Time for the venerable Tineriba Tribal Gallery to move down from the Hills???

Clearly here we are pushing the boundaries of what Rothwell has limited to “The high-end market for traditional indigenous art”. But those boundaries have always been porous. And one has to question why The Australian obituarist excluded galleries such as Coo-ee in Sydney, Art Mob in Hobart, Short Street in Broome, Fireworks in Brisbane, Artitja in Perth, the Aboriginal Dreamings Gallery in Canberra and both Mason and Nomad in Darwin; why was Outstation in Darwin dismissed as 'mid-market art'; and why would you ignore the multi-sited Mbantua with its massive turnover of art from Utopia?

I think we've more than doubled the market for Aboriginal art in a paragraph or so.

But Rothwell did ask one good question: “What of Andrew Baker in Brisbane?”. Further conversation with the man in question, who “represented dozens of artists from Aurukun, Lockhart River and Torres Strait and (was) the biggest commercial supporter of Queensland Indigenous artists in the years 2000 through 2009”, has raised serious doubts about the effect of Queensland Government efforts to promote its State's Indigenous artists.

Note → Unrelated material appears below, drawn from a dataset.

Formula	Space group	Method	Density of states at the Fermi energy [per eV per atom]
Zr3Se2	I4/mmm	r2SCAN+rVV10	0.33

In essence, Baker claims, “over a period of five or six years the Queensland Government spent in excess of $15,000,000 on Backing Indigenous Arts (including a significant amount on Cairns Indigenous Art Fair). As a consequence, from the time of the first Cairns Indigenous Art Fair, the Queensland Government has overseen the destruction of what was an incredibly vibrant and viable industry. Prior to the first Cairns Indigenous Art Fair, I could name numerous Queensland Indigenous artists with six figure incomes, all of whom are now on welfare payments. As a taxpayer, I would like to ask, "What return did I receive on my investment?".

Cause or effect? From 2011 on, Baker ceased to sell these artists in Brisbane, unwilling to compete with government subsidy and paternalism. So, where would you go to buy a magnificent set of Wik Thap Yongk (Law Poles) today???

It is therefore a question worth asking as to how much fine Indigenous art has disappeared from the gallery scene into the art fair marketplace: Cairns, Darwin – where NATSIAAs, the Salon des Refuses and the Darwin Art Fair are all on sale – Desert Mob, the Corroboree Festival art fair in Sydney and the Rio Tinto-sponsored annual event in Perth for WA artists?? And I note the new Tarnandi Festival in Adelaide next year proudly intends, “The Art Fair will give audiences the opportunity to buy art directly from art centres and independent artists from across the country”.

There is no doubt that the Aboriginal art market is a shape-shifting thing at the moment; and the galleries that once had a monopoly of supply and demand are under pressure from all directions. But that does NOT actually mean that the Indigenous art market is dead!